I’d be remiss if I failed to acknowledge the four legged creatures with whom I share a home. Jeter and Rocco provide a steady joy that far outweighs the responsibilities of pet ownership. They are loved.

We’re living in uncertain times with the MAGA threat hanging over all of our heads,* and wars being waged in both Ukraine and Palestine. The world feels like a scary place and it is tempting to shut down and disconnect as a means of self preservation.

I’m working to not do that, a goal easier to achieve when there are kind people all around me. Case in point, this morning’s walk, which was a sodden one as seemingly a month’s worth of rain has fallen in the past few days. Jeter and I rounded the corner to make our way home and a car pulled up next to us, passenger window rolling down as the driver extended an umbrella towards me. “Please take it,” he said.

So I did.

Today, I’ll think about that unknown neighbor, who offered me the gift of shelter.
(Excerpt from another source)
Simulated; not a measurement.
{"formula": "MgRhIrGa", "space_group": "F-43m", "property": "relaxed structure and formation energy", "method": {"name": "r²SCAN", "program": "our DFT code", "known_error": "On alloys and other crystals with few anions or none in our tests, it missed measured formation enthalpies by 0.05 eV per atom and volumes by 1.5% on average. Its competing phases and elements may have used one too. Put on one zero, their energies agreed within 0.13 meV per atom in nine of ten, but about one magnetic run in fifty ended in another state."}, "notes": ["A learned potential took the relaxation's first steps, and DFT finished it. No distortion of lower symmetry was looked for, except any that an order of spins or orbitals brings, so the crystal may be unstable against one.", "The values with spin–orbit coupling rest on a further run, with no atom moved. All the others leave it out. In our tests on six compounds, our DFT code and VASP differed by 0.01 eV per atom on average in the coupling's effect on the formation energy.", "The hull is built from a list of measured and predicted phases of these elements, in the same method. Most of those were relaxed by a learned potential and then loosely by DFT, which in a few left the potential's cell as it was.", "In our tests the cohesive energies of 22 transition metals missed by 0.4 eV per atom on average, and a compound carries its elements' errors in proportion.", "The states at the Fermi level are averaged over about 0.1 eV.", "The formation energy is relative to hcp Mg, fcc Rh, fcc Ir and α-Ga.", "Our list of phases has no other structure of this formula, so none was compared."], "values": {"formation_energy_eV_per_atom": -0.624, "energy_above_hull_meV_per_atom": 2, "cohesive_energy_eV_per_atom": 4.9, "band_gap_eV": 0.0, "states_at_fermi_level_per_eV_per_atom": 0.25, "unenhanced_sommerfeld_coefficient_mJ_per_K2_per_mol_of_atoms": 0.59, "density_g_per_cm3": 11.57, "volume_Å3_per_atom": 13.97, "magnetic_order": "none", "formation_energy_with_spin_orbit_eV_per_atom": -0.608, "band_gap_with_spin_orbit_eV": 0.0, "states_at_fermi_level_with_spin_orbit_per_eV_per_atom": 0.26, "dimensions_of_bonding": 3, "is_polar": false, "nearest_neighbours_Å": {"Ir–Ga": 2.63, "Mg–Rh": 2.63, "Rh–Ga": 2.63}, "neighbours": {"Mg": "4 Rh at 2.63 Å, 4 Ir at 2.63 Å and 6 Ga at 3.03 Å", "Rh": "4 Ga at 2.63 Å, 4 Mg at 2.63 Å and 6 Ir at 3.03 Å", "Ir": "4 Ga at 2.63 Å, 4 Mg at 2.63 Å and 6 Rh at 3.03 Å", "Ga": "4 Rh at 2.63 Å, 4 Ir at 2.63 Å and 6 Mg at 3.03 Å"}, "lowest_mixture_of_other_formulas": [{"formula": "MgRh3Ga2", "space_group": "P-3m1", "share_of_atoms": 0.5, "formation_energy_eV_per_atom": -0.778, "structure_is_by_analogy": true}, {"formula": "MgIr2Ga", "space_group": "Fm-3m", "share_of_atoms": 0.333, "formation_energy_eV_per_atom": -0.51, "structure_is_from": "the Materials Project"}, {"formula": "MgIr", "space_group": "Cmce", "share_of_atoms": 0.167, "formation_energy_eV_per_atom": -0.401, "structure_is_from": "the Materials Project"}], "energy_above_that_mixture_meV_per_atom": 2}, "structure": {"cell": {"a": 6.068}, "sites": [["Mg", "4a", 0, 0, 0], ["Rh", "4c", 0.25, 0.25, 0.25], ["Ir", "4d", 0.75, 0.75, 0.75], ["Ga", "4b", 0.5, 0.5, 0.5]], "relaxed_in": "r²SCAN", "before_relaxation": {"source": "a calculated one from the Open Quantum Materials Database", "space_group": "F-43m", "cell": {"a": 6.124}, "sites": [["Mg", "4a", 0, 0, 0], ["Rh", "4c", 0.25, 0.25, 0.25], ["Ir", "4d", 0.75, 0.75, 0.75], ["Ga", "4b", 0.5, 0.5, 0.5]]}}, "notes_on_the_results": {"notes": ["The relaxed crystal is itself among the listed phases, one from Alexandria.", "No lower state came from starting with parallel spins."]}, "run_times": {"relaxation_and_ground_state": ["The learned potential PET-MAD, first guess at the structure, which DFT may not use (4 atoms): 13 s on 4 vCPUs (AMD EPYC).", "Our DFT code, r²SCAN single point, 4 runs (4 atoms): from 6 s (6×6×6 k-mesh, spin-polarised) to 8 s (8×8×8 k-mesh, spin-polarised, light settings) on 4 vCPUs (AMD EPYC), summing to 26 s.", "Our DFT code, r²SCAN relaxation, 2 runs (4 atoms, 4 steps): 8 s (9×9×9 k-mesh) and 18 s (16×16×16 k-mesh) on 4 vCPUs (AMD EPYC).", "Our DFT code, r²SCAN single point with band energies (4 atoms, 9×9×9 k-mesh, bands at 132 k-points): 8 s on 4 vCPUs (AMD EPYC).", "Our DFT code, r²SCAN single point with density of states (4 atoms, 14×14×14 k-mesh): 10 s on 4 vCPUs (AMD EPYC).", "Our DFT code, r²SCAN+SOC single point with density of states (4 atoms, 14×14×14 k-mesh): 9 s on 16 vCPUs (AMD EPYC).", "Together these used 7.9 vCPU-minutes."]}}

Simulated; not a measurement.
{"formula": "CsLu7Se11", "space_group": "Cmce", "property": "relaxed structure and ground state", "method": {"name": "rVV10", "program": "VASP 6.6.1", "in_general": "The crystal is relaxed with density functional theory in VASP, a plane-wave PAW code, using rVV10, a nonlocal van der Waals functional, with spin. DFT starts from a learned potential's guess (PET-MAD or PET-OMat) where that lies near the starting structure, and from the starting structure too where the guess goes far. A few collinear magnetic orders are tried wherever a moment survives, and the relaxation keeps the starting symmetry unless such an order lowers it. All this is at 0 K, for perfectly ordered crystals, without zero-point energy, spin–orbit coupling or a Hubbard U. VASP gives the energies, forces and stresses, and our own optimiser moves the atoms and the cell, with the stress corrected for the finite cutoff."}, "values": {"volume_Å3_per_atom": 29.08, "density_g_per_cm3": 6.69, "formation_energy_eV_per_atom": -1.764, "band_gap_eV": 1.43, "least_direct_gap_eV": 1.53, "magnetic_order": "none"}, "structure": {"cell": {"a": 16.004, "b": 14.016, "c": 19.708}, "sites": [["Cs", "8f", 0, 0.0861, 0.0937], ["Lu", "8c", 0.25, 0.25, 0], ["Lu", "8d", 0.3746, 0, 0], ["Lu", "8f", 0, 0.0948, 0.6756], ["Lu", "16g", 0.1265, 0.1746, 0.3283], ["Lu", "16g", 0.2454, 0.0816, 0.8406], ["Se", "8e", 0.25, 0.2596, 0.25], ["Se", "8f", 0, 0.0762, 0.4111], ["Se", "8f", 0, 0.2367, 0.245], ["Se", "16g", 0.1241, 0.1643, 0.5819], ["Se", "16g", 0.1249, 0.1698, 0.9177], ["Se", "16g", 0.1282, 0.0009, 0.7473], ["Se", "16g", 0.248, 0.086, 0.417]], "relaxed_in": "rVV10", "starting_structure": "a measured one from the Crystallography Open Database", "before_relaxation": {"space_group": "Cmce", "cell": {"a": 15.849, "b": 13.858, "c": 19.509}, "sites": [["Cs", "8f", 0, 0.0869, 0.0931], ["Lu", "8c", 0.25, 0.25, 0], ["Lu", "8d", 0.3752, 0, 0], ["Lu", "8f", 0, 0.0953, 0.6754], ["Lu", "16g", 0.1266, 0.1742, 0.3281], ["Lu", "16g", 0.2456, 0.0816, 0.8405], ["Se", "8e", 0.25, 0.2606, 0.25], ["Se", "8f", 0, 0.0756, 0.4104], ["Se", "8f", 0, 0.237, 0.2459], ["Se", "16g", 0.1244, 0.1634, 0.5818], ["Se", "16g", 0.1264, 0.1703, 0.9175], ["Se", "16g", 0.1288, 0.0015, 0.7468], ["Se", "16g", 0.2468, 0.0861, 0.417]]}}, "measured": ["Measured at an unlisted temperature: a = 15.849 Å, b = 13.858 Å and c = 19.509 Å (Lin et al., Inorganic Chemistry, 2012; COD 4328907). The relaxed volume is 3.2% larger. In the measured cell, the relaxed fractional coordinates put every atom within 0.03 Å of its measured place."], "notes_on_the_results": {"notes": ["Relaxed CsLu₇Se₁₁: space group Cmce, 76 atoms in the primitive cell, 29.08 Å³ per atom, 6.69 g/cm³", "Neighbours: Cs has 11 Se at 3.65 to 4.17 Å. Lu1, Lu2, Lu3 and Lu4 have 6 Se at 2.73 to 2.94 Å [LuSe₆ octahedron, angles 84 to 99°]. Lu5 has 6 Se at 2.75 to 2.89 Å and 1 Lu at 3.57 Å [LuSe₆ octahedron, angles 85 to 96°]. Se1 has 4 Lu (2 at 2.78 and 2 at 2.85 Å). Se2 has 5 Lu (2 at 2.87 and 3 at 2.94 Å). Se3 has 3 Lu (1 at 2.73 and 2 at 2.75 Å) and 1 Cs at 3.65 Å. Se4 and Se6 have 4 Lu at 2.81 to 2.89 Å and 1 Cs at 3.94 to 4.03 Å. Se5 has 3 Lu (1 at 2.75, 1 at 2.80 and 1 at 2.81 Å) and 2 Cs at 4.11 and 4.17 Å. Se7 has 4 Lu (1 at 2.79, 2 at 2.82 and 1 at 2.89 Å) and 1 Cs at 4.04 Å.", "Formation energy: −1.764 eV per atom, from bcc Cs (space group Im-3m), hcp Lu (space group P6_3/mmc) and trigonal Se (space group P3_121).", "Magnetism: no moments survive from a start with parallel spins.", "Band gap (rVV10): 1.43 eV, indirect, from Γ to the zone-boundary point k = (1, 0, 0). The least direct gap is 1.53 eV, at Γ. Here k is in the reciprocal axes of the conventional cell."]}, "run_times": {"this_calculation": ["The learned potential PET-MAD, first guess at the structure, which DFT may not use (76 atoms): 16 s on 4 vCPUs (AMD EPYC).", "VASP, rVV10 single point, 2 runs (76 atoms): 38 min (4 k-points, spin-polarised, light settings) and 1.8 h (16 k-points) on 32 vCPUs.", "The learned potential PET-OMat, finite-difference Hessian to precondition DFT's relaxation (76 atoms): 16 s on 4 vCPUs (Intel Xeon).", "VASP, rVV10 relaxation (76 atoms, 4 k-points, 5 steps): 93 min on 32 vCPUs (AMD EPYC).", "VASP, rVV10 single point with band energies (76 atoms, 8 k-points, bands at 20 k-points): 3.4 h on 32 vCPUs (Intel Xeon).", "Together these used 235 vCPU-hours."]}}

I’ll remember loved ones who are no longer on this earth with whom I shared previous holidays and I’ll glaze the cake that I baked yesterday which will be shared later this afternoon with friends. And I will be thankful.

*unless, of course, you’re a white hetero without connection or care for folks who are BIPOC or LGBTQ+ or immigrants. Honestly, though, I can’t imagine that many of those people stick around here for very long.